Does Nestle Encourage Employees to Anonymously Attack Opponents on the Internet?

My recent post about the declining bottled water market drew the “interesting” response quoted below, which largely parroted Nestle’s pro-bottled water talking points.

The somewhat one-sided (and marginally abusive) language caused me to trace the IP address (for the first time), which showed the poster – hiding behind a email address – was actually commenting from a IP ( =

In case you didn’t realize it, Perrier Group is now Nestle Waters N.A., which forces us to ask the obvious: does Nestle encourage employees or contractors to post comments while hiding their affiliation behind unrelated email addresses?

By gosh, I think I’ll ask them. In fact, the Nestle employees and/or agency folks who monitor the Internet could spare me the trouble of an email by adding a comment to this post clarifying their stance. That would save all of us a lot of time.

Should I look back at the negative comments on this site and see who might be a Nestle shill?

Allegations of Spying = Irony

What’s ironic is the original post that drew the comment mentioned a formerly hard-to-believe allegation about Nestle’s hiring of a security company to infiltrate a Swiss organization opposed to the company, collecting confidential data on activists and forwarding it to the corporate folks.

Not so hard to believe now.

You can see the original post here, though I’ve quoted the comments below:

Ashley Brown { 04.09.09 at 3:54 pm }

I think this is a bunch of crap. Neslte Waters keeps people healty,and above any other bottles industry, soda,juice,even beer, uses less water than any other company, and they are the only beverage industry to make stries with environmentally friendly plastic. So why not bash on the people who really use plastic and water sources. Did you know it takes 3 gallons of water to make one gallon of beer? Also 10 gallons of water to make one tire for a truck? So you wanna talk water maybe you should know alll the facts not just “Nestle”. Wow, unreal.

TC { 04.10.09 at 9:39 am }

Ashley: You’ve successfully parroted Nestle’s talking points. Which is hardly surprising since your IP address traces back to the Perrier Group, which holds a security certificate from “”

This suggests you are a Nestle employee or contractor trying to hide that fact behind a email address.

And of course, what you’re ignoring is the simple fact that soda, juice and beer don’t pour out of your tap like water does, so bottling it (in plastic bottles which will be with us for several hundred years), transporting it, and then selling it at higher-than gasoline prices defies logic. And in fact, a declining bottled water market is simply a reaction.

For that matter, you don’t comment on the legal bullying or ethics of Nestle, who apparently were involved in a spying caper? (Suddenly, that’s more believable than ever). That earns an “unreal” from us.

More Fun With Nestle as it happens.

2 thoughts on “Does Nestle Encourage Employees to Anonymously Attack Opponents on the Internet?

  1. You’ll be happy to know I have nothing to do with nestle. But obiously nestle does care about its customers and about healthy products. And you obviously don’t have anything better to do but judge other people, probably because you and whoever you work for (if you even have a job) have something to hide. This is the dumbest website I have ever seen! Nestle is AWESOME!

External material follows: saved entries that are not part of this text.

First-principles data

crystal & space group & case & method & remark & result & measured \\
\hline
ZnO2 & Pa-3 & -4.5% biaxial strain in the (001) plane & DD-r2SCANH & - & calculated lowest direct bandgap 5.842 eV & - \\
MgAgCl$_{3}$ & P$\bar{3}$1m & biaxially strained by -1.2% in the (11$\bar{2}$0) plane & PBEsol & - & energy relative to the unstrained structure 0.802 meV per atom; average of the two in-plane principal stresses (tension taken as positive) -0.487 GPa & - \\
Cd$_{3}$Hg$_{2}$Te$_{5}$ & R3m & - & PET-MAD-S 1.6 (machine-learned potential) & - & mean atomic volume 35.3 Å3/atom & - \\
Mo$_{3}$Cr & Immm & - & PBEsol & - & calculated bandgap energy 0.00 eV & - \\
InBPSb & Pmm2 & - & LDA & - & N(E) within ~0.2 eV of E$_{F}$ 0.237 states/eV per atom & - \\
BaNb$_{2}$O$_{6}$ (barium metaniobate) & Pbam & - & PBEsol & - & G$_{Hill}$ 59.68 GPa; E$_{VRH}$ 154.7 GPa; Poisson's ratio ν$_{H}$ in the Hill approximation 0.296; longitudinal acoustic velocity (polycrystalline average) 6.033 km/s; isotropic aggregate V$_{S}$ 3.248 km/s & - \\
Fr$_{2}$CdTe$_{2}$ & Ibam & keeping the Fr$_{2}$ZnTe$_{2}$ lattice & HSE06 & - & calculated bandgap energy 2.48 eV & - \\
KMnF$_{2}$Cl$_{2}$ & P4/mmm & - & PET-OMat-S (machine-learned potential) & - & bulk modulus K 40 GPa & - \\
BeZn$_{4}$S$_{3}$Se$_{2}$ & R3m & - & r2SCAN+D3(BJ)-ATM & - & ε$_{∞}$ (isotropic average) 5.684; isotropically averaged refractive index n(λ → ∞) 2.384; refractive index difference n$_{e}$ − n$_{o}$ 0.015 & - \\
RbHgBiF6 & P312 & - & PBEsol & - & ε$_{∞}$ (isotropic average) 2.494; isotropically averaged refractive index n(λ → ∞) 1.579; refractive index difference n$_{e}$ − n$_{o}$ -0.189 & - \\
Ta$_{3}$AlC$_{2}$ & P6$_{3}$/mmc & [1$\bar{1}$00] axis strained uniaxially by +0.5% & r²SCAN & - & unit-cell parameter a 3.098 Å; c-axis length 19.18 Å; ρ 12.41 g/cc; mean NN distance 2.302 Å; min. C–1NN distance 2.187 Å; longest C bond length in the first coordination shell 2.216 Å & unstrained Ta3AlC2 (P63/mmc): a = 3.09, c = 19.16 Å, density = 12.2 g/cm³ (theoretical density from lattice parameters) \\
TiMnRhSn & F$\bar{4}$3m & - & r2SCAN+rVV10 & - & mean atomic volume 14.6 Å3/atom & - \\
ZrSi$_{5}$C$_{6}$ & R3 & - & GFN1-xTB (tight binding) & - & single-crystal elastic constant C33 327.5 GPa; single-crystal elastic constant C44 73.77 GPa; Poisson's ratio ν$_{H}$ in the Hill approximation 0.300; longitudinal acoustic velocity (polycrystalline average) 9.226 km/s; isotropic aggregate V$_{S}$ 4.934 km/s; Debye temperature (elastic) 716.4 K & - \\
CuAl$_{5}$ & C2/m & - & r²SCAN & - & ρ 3.635 g/cc; mean NN distance 2.740 Å; unit-cell parameter a 4.814 Å; lattice parameter b 8.371 Å; c-axis length 4.763 Å; lattice parameter β (conventional cell) 109.2 ° & - \\
BiSbIn$_{2}$O$_{6}$ & Pmn2$_{1}$ & - & r²SCAN & without LO-TO splitting & highest phonon wavenumber at q = 0 (without LO–TO splitting) 571 cm^-1 & - \\
Cu$_{3}$RhAl$_{4}$ & Cmmm & - & HSE06 & - & calculated bandgap energy 0.00 eV & - \\
MgLaZn$_{2}$In & F222 & - & rev-vdW-DF2 & - & N(E) within ~0.4 eV of E$_{F}$ 0.603 states/eV per atom & - \\
NaLiSn$_{2}$I$_{6}$ & R3 & - & r²SCAN & - & formation energy -1.01 eV/atom & - \\
BaGeAs$_{2}$O$_{8}$ & C2/m & - & SevenNet-l3i5+D3(BJ) (machine-learned potential) & - & lowest optical-branch frequency at the BZ center (negative for an imaginary mode) 61.52 cm^-1 & - \\
AgHg$_{2}$InS$_{4}$ & I$\bar{4}$2m & - & SOGGA & - & bulk modulus K 64 GPa & - \\
dhcp palladium & P6$_{3}$/mmc & [11$\bar{2}$0] axis strained uniaxially by -0.8% & HSE06 & - & N(E) within ~0.2 eV of E$_{F}$ 1.154 states/eV per atom; average Fermi velocity 3.411 10⁵ m/s; energy relative to the unstrained structure -11.04 meV per atom; uniaxial tensile stress (negative in compression) 4.359 GPa & - \\
Y2GaSb4 & P-4m2 & - & PBEsol & - & lowest optical-branch frequency at the BZ center (negative for an imaginary mode) 54.33 cm^-1; phonon contribution to the basal-plane electrical resistivity at 300 K 20.21 micro-ohm cm; c-axis resistivity due to electron-phonon scattering at 300 K 140.9 micro-ohm cm; electron-phonon interaction constant lambda 0.728; electron mean free path λ (300 K) 9.582 nm & - \\
BSiPN4 & R3 & - & PBEsol & - & single-crystal elastic constant C13 110.5 GPa; single-crystal elastic constant C33 356.6 GPa; single-crystal elastic constant C44 36.61 GPa; Poisson's ratio ν$_{H}$ in the Hill approximation 0.320; longitudinal acoustic velocity (polycrystalline average) 11.42 km/s; isotropic aggregate V$_{S}$ 5.873 km/s & - \\
HfIn$_{3}$N$_{4}$ & Pm$\bar{3}$m & biaxially strained by +1.6% in the (110) plane & r²SCAN & - & N(E) within ~0.2 eV of E$_{F}$ 0.266 states/eV per atom; energy relative to the unstrained structure 5.393 meV per atom; average of the two in-plane principal stresses (tension taken as positive) 4.261 GPa & - \\
Zr3MoW2Si3 & Amm2 & - & r2SCAN+D3(BJ) & - & mean atomic volume 16.5 Å3/atom & - \\
ZrIrPtZn & I$\bar{4}$m2 & - & r²SCAN & - & N(E) within ~0.2 eV of E$_{F}$ 0.292 states/eV per atom; average Fermi velocity 7.796 10⁵ m/s; Drude ħω_p (rms average over x, y and z) 5.509 eV; ħω_p,ab 3.426 eV; free-carrier plasma energy in the c direction 8.219 eV; ρ$_{0λ}$ averaged over transport directions 13.20 10⁻¹⁶ Ω m² & - \\
Na2CdSe2 & P3m1 & - & PBEsol & - & formation energy -0.84 eV/atom & - \\
Al$_{5}$P$_{2}$As$_{2}$Bi & R3m & -1.5% biaxial strain in (0001), no Poisson relaxation & HSEsol & - & calculated bandgap energy 0.00 eV & - \\
Ti$_{4}$Pt$_{3}$Cu & Pmmm & - & PET-OMat-S (machine-learned potential) & - & lowest optical-branch frequency at the BZ center (negative for an imaginary mode) 49.58 cm^-1 & - \\
W$_{2}$V$_{4}$C$_{5}$Si & P3m1 & - & OFR2 & doubtful: it includes the strain energy of another functional's geometry & formation energy -0.23 eV/atom & - \\
Nb$_{4}$AsP$_{3}$ & Pmm2 & biaxially strained by -4.5% in the (001) plane & PET-MAD-S 1.6 (machine-learned potential) & - & mean atomic volume 15.6 Å3/atom & - \\
Zr$_{5}$Ru$_{3}$ & P4/mmm & keeping the Ti$_{5}$Ru$_{3}$ lattice & r²SCAN & - & N(E) within ~0.2 eV of E$_{F}$ 0.541 states/eV per atom & - \\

  2. I am writing to your company with great disappointment. It has been rumored that one of the nestle divisions does not fairly post jobs for internal promotions or for outside candidates. I understand that certain people within the division are hand selected for interviewing and promotion possibilities. How are these candidates selected? Achievements, education, length of time with company or favoritism??? I find this unjust for current employees and their chances of promotions and a waste of time for candidates outside the company. I hope this is looked into, ASAP. Nestle is a large company and needs to be held with high standards when it comes to hiring policies and procedures. Upper managemt should not have complete control of how they choose to promote. It should be fair and unbiased. Employees should be able to communicate interest in a promotion when they become available and candidates should not be told they will receive a phone call if they ate being considered without interviewing for the promotion. I believe this division has power greedy upper managemt. I look forward to something changing for the better when it comes to Nestles procedures for promotions and how the employees ate treated.